#AceFinanceNews – CHINA:July.27: A further HK$8.4 billion has been “restrained” or put beyond the reach of crime lords over the same period thanks to the landmark Organised and Serious Crimes Ordinance (OSCO) which turns 20 this year and was designed to hit criminals where it hurts most – in the pocket.
Official figures – published for the first time today – also reveal that the amount of criminal assets recovered by the government in the past 10 years – a total of HK$2.6 billion – is 28 times more than was recovered in the preceding decade under OSCO.
As concerns mount about creeping crime rates after a wave of robberies at the homes of some of the city’s wealthiest residents and the kidnap for ransom of a city heiress, one of the law’s main architects, senior counsel Michael Blanchflower, said it was as relevant today as it was when it was conceived two decades ago.
“If you look at the figures and undoubted maturing of its application across what we’re considered organised crimes when we drafted the law in 1995 and those which were not even on the radar, I think it has to be said that OSCO has been a success,” he said.
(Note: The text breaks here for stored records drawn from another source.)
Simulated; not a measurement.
{"formula": "RbScTi2O6", "space_group": "C2/c", "property": "band gap", "method": {"name": "HSE06, without phonons or spin–orbit coupling, but for the values that name the coupling", "program": "dft"}, "notes": ["HSE06's band edges were sought on its k-mesh, at points where the ground state's bands lie at or near their edges, and where its own levels pointed to a narrower gap. So a place that symmetry doesn't fix is usually taken from those bands, and is only rough.", "Coordinates of k are in the reciprocal axes of the conventional cell."], "structure": {"cell": {"a": 9.254, "b": 12.059, "c": 6.395, "beta": 111.86}, "sites": [["Rb", "4e", 0, 0.1041, 0.25], ["Sc", "4e", 0, 0.7921, 0.25], ["Ti", "8f", 0.139, 0.4255, 0.1569], ["O", "8f", 0.0737, 0.2923, 0.0338], ["O", "8f", 0.1178, 0.4678, 0.4371], ["O", "8f", 0.1532, 0.0982, 0.7296]], "relaxed_in": "r²SCAN", "starting_structure": "a calculated one from the Alexandria database"}, "values": {"band_gap_eV": 4.89, "gap_type": "indirect", "valence_top_at": "near k = (0.02, 1, −0.27)", "conduction_bottom_at": "near k = (0.04, 1, −0.08)", "least_direct_gap_eV": 4.93, "least_direct_gap_at": "near k = (0.02, 0.93, −0.14)", "band_gap_with_spin_orbit_eV": 4.89}, "ground_state": {"method": "r²SCAN", "program": "dft", "energy_above_hull_meV_per_atom": 123, "band_gap_eV": 3.73, "magnetic_order": "none"}, "notes_on_the_results": {"notes": ["At their nearest, the two edges' k-points lie 0.21 Å⁻¹ apart.", "Spin–orbit coupling doesn't change the gap in r²SCAN on this structure, and so is taken not to change HSE06's."], "on_the_method": {"known_error": "In our tests on 35 oxides of early transition metals to which it gave over 4 eV, HSE06's gap was always wider than the measured one, mostly an edge of absorption, by 1.0 eV on average."}}, "run_times": {"this_property": ["HSE06 single point with band energies (20 atoms, 18 k-points, bands at 8 k-points): 17 s on 16 vCPUs (Intel Xeon).", "r²SCAN+SOC single point with band energies (20 atoms, 36 k-points, with a search for the band edges over many further k-points): 12 s on 16 vCPUs (AMD EPYC).", "Together these used 7.7 vCPU-minutes.", "Of these, the runs added for a study of the band edges with spin–orbit coupling (methods run: r²SCAN+SOC) used 3.2 vCPU-minutes.", "A calculation may also rest on runs that weren't added for it."]}}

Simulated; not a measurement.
{"formula": "ZnSb2", "space_group": "P4_32_12", "property": "orbital make-up of the electronic states", "method": {"name": "r²SCAN+rVV10, with Löwdin's projections of the states", "program": "our DFT code", "known_error": "In our tests on 61 crystals, our DFT code and VASP agreed within 0.05 eV on a centre and 1 point on a share nine times in ten, but another choice of orbitals often changes a share by 10 to 60% of itself, and typically moves a centre by 0.1 eV, or by 0.3 for an early metal's d and 0.7 for a metal's p."}, "notes": ["Our DFT code projects the states on free atoms' orbitals, made orthogonal by Löwdin's method, and our own script averages over energy, so counts and shares are approximate.", "A shell's centre is the mean energy of the middle 80% of its filled states, over all its element's atoms, and its marks are the means around their 10% and 90% points. Its count includes its share of the bonds, so a formally empty shell has one too.", "In our tests against measurement (in arXiv:1505.05245 and arXiv:2007.11150), r²SCAN put the d states of Zn and Cd 1.6 to 3.2 eV too high.", "Energies are from the valence-band top, and states are counted down to −17 eV. A shell may have gaps between its marks, so its centre is a mean and needn't be a level. Weight in a distant band can pull a mark far out, and the centre too.", "The shares of the highest filled and the lowest empty state are means over any states that are degenerate with them. Those within 0.3 eV can differ, since a flatter band nearby can outweigh that state.", "The rest of the states lies in shells that aren't named, such as most elements' outer s, or in no orbital, as between the atoms. Most metals' empty p shells aren't projected on, so their neighbours' counts and shares take in part of that weight.", "These states are calculated without spin–orbit coupling, which would split Sb 5p.", "The remaining notes are on the crystal's structure and ground state.", "Without spin–orbit coupling, a narrow gap in r²SCAN+rVV10 of a compound of Sb, Te, Hg or Tl can be too wide as well as too narrow."], "structure": {"cell": {"a": 5.919, "c": 20.995}, "sites": [["Zn", "8b", 0.1472, 0.3481, 0.1971], ["Sb", "8b", 0.0192, 0.9818, 0.6262], ["Sb", "8b", 0.1609, 0.6718, 0.452]], "relaxed_in": "r²SCAN+rVV10", "starting_structure": "a guess, made by putting other elements into another crystal's structure, and relaxing or resizing it with learned potentials"}, "values": {"filled_shells": {"Zn 3d": {"electrons_per_atom": 10.0, "centre_eV": -6.98, "lower_mark_eV": -7.2, "upper_mark_eV": -6.7}, "Sb 5s": {"electrons_per_atom": 1.7, "centre_eV": -9.17, "lower_mark_eV": -11.2, "upper_mark_eV": -4.4}, "Sb 5p": {"electrons_per_atom": 3.7, "centre_eV": -2.52, "lower_mark_eV": -6.4, "upper_mark_eV": -0.6}}, "shares_within_0.3_eV_of_the_valence_band_top_percent": {"Sb 5p": 88, "Zn 3d": 2, "Sb 5s": 2, "the rest": 9}, "shares_within_0.3_eV_of_the_conduction_band_bottom_percent": {"Sb 5p": 71, "Sb 5s": 14, "Zn 3d": 1, "the rest": 14}, "shares_of_the_highest_filled_state_percent": {"Sb 5p": 88, "Zn 3d": 2, "Sb 5s": 2, "the rest": 9}, "shares_of_the_lowest_empty_state_percent": {"Sb 5p": 63, "Sb 5s": 15, "the rest": 21}}, "ground_state": {"method": "r²SCAN+rVV10", "program": "our DFT code", "energy_above_hull_meV_per_atom": 10, "magnetic_order": "none"}, "notes_on_the_results": {"notes": ["The remaining notes are on the crystal's structure and ground state.", "The crystal lies 10 meV per atom above another structure of this formula, one built by analogy with a form of ZnAs₂, in space group P2_1/c."]}, "run_times": {"this_property": ["Our DFT code, r²SCAN+rVV10 single point with density of states (24 atoms, 75 k-points, 300-point k-mesh for the density of states): 2.3 min on 16 vCPUs (AMD EPYC)."]}}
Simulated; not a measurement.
{"formula": "MgAg2Ga", "space_group": "Fm-3m", "property": "surface energy and work function", "of": {"face": "(1 1 1)", "terminations": ["Mg, with Ag at 0.93 Å beneath it as cut", "Ag, with Ga at 0.93 Å beneath it as cut"]}, "method": {"name": "r²SCAN on a slab", "program": "dft", "known_error": "In our r²SCAN tests, work functions were 0.2 eV too low on average and up to 0.7 (37 faces of 16 crystals), and five elements' mean surface energies within 21% of measurement; compounds' are untested."}, "notes": ["The surface stress is rough: in our test on one face of a metal, it went from 0.8 to 1.9 N/m with the mesh and the thickness.", "The cut breaks 22.0 Mg–Ag (2.80 Å), 16.5 Ag–Ag (3.24 Å), 16.5 Mg–Ga (3.24 Å) and 11.0 Ag–Ga (2.80 Å) bonds per nm², for the two new faces together.", "The slab's two sides differ, so its energy and stress are their means, and any pair of numbers is in the order of the terminations.", "The slab is bare and stoichiometric. A learned potential (PET-OMat) chose its cut and starting positions, from which r²SCAN relaxed it, with its middle held. A reconstruction may have been missed, and no other thickness was tried."], "values": {"mean_surface_energy_J_per_m2": 0.99, "work_function_eV": [3.17, 3.89], "mean_tensile_surface_stress_averaged_over_directions_N_per_m": 0.9, "outer_atoms_move_out_from_slab_middle_A": [{"Mg": -0.14}, {"Ag": -0.23}]}, "structure": {"cell": {"a": 6.477}, "sites": [["Mg", "4a", 0, 0, 0], ["Ag", "8c", 0.25, 0.25, 0.25], ["Ga", "4b", 0.5, 0.5, 0.5]], "relaxed_in": "r²SCAN", "starting_structure": "a calculated one from the Open Quantum Materials Database", "slab": {"atoms": 16, "thickness_A": 15.0, "surface_cell": {"a": 4.58, "b": 4.58, "gamma": 120.0}}}, "ground_state": {"method": "r²SCAN", "program": "dft", "energy_above_hull_meV_per_atom": 8, "magnetic_order": "none"}, "notes_on_the_results": {"notes": ["Another cut of this face gives 0.98 J/m²."]}, "run_times": {"this_property": ["The learned potential PET-OMat, first guess at the structure, which DFT may not use (4 atoms): 12 s on 4 vCPUs (AMD EPYC).", "The learned potential PET-OMat, screening and relaxations of candidate slabs, 3 runs (at most 112 atoms): from 29 s (1 face) to 3.5 min (8 faces) on 16 vCPUs (AMD EPYC), summing to 4.8 min.", "r²SCAN relaxation in a fixed cell, 5 runs (cell with vacuum): from 16 s (16 atoms, 64 k-points, 5 steps) to 45 s (40 atoms, 32 k-points, 4 steps) on 16 vCPUs (AMD EPYC), summing to 2.4 min.", "r²SCAN single point, 6 runs: from 20 s (20 atoms, 144 k-points, cell with vacuum) to 41 s (32 atoms, 84 k-points, cell with vacuum) on 16 vCPUs (AMD EPYC), summing to 3.0 min.", "r²SCAN single point, 4 runs: from 28 s (4 atoms, 2,592 k-points) to 47 s (4 atoms, 3,132 k-points) on 4 vCPUs, summing to 2.4 min.", "Together these used 2.9 vCPU-hours.", "These runs were for 5 cuts of its faces together."]}}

“It was a response to a real and very sincerely felt community concern all those years ago that something had to be done about a rising tide of very serious and organised crime in the city. That it has gone a significant way in dealing with that is not in doubt.”
OSCO is based in part on the United States’ RICO laws that brought down powerful Mafia families. The most high-profile, and perhaps only, case in which OSCO received the sort of exposure normally granted to mafia dons was that of the larger-than-life crime boss, “Big Spender” Cheung Tze-keung.
In 1999, it was used to freeze about HK$160 million in assets belonging to Cheung, who had been executed on the mainland a year earlier for kidnapping one of the sons of Hong Kong’s richest man Li Ka-shing, among other offences. But OSCO snatched defeat from the jaws of victory, when the seized assets had to be released to the late Big Spender’s family due to a lack of evidence.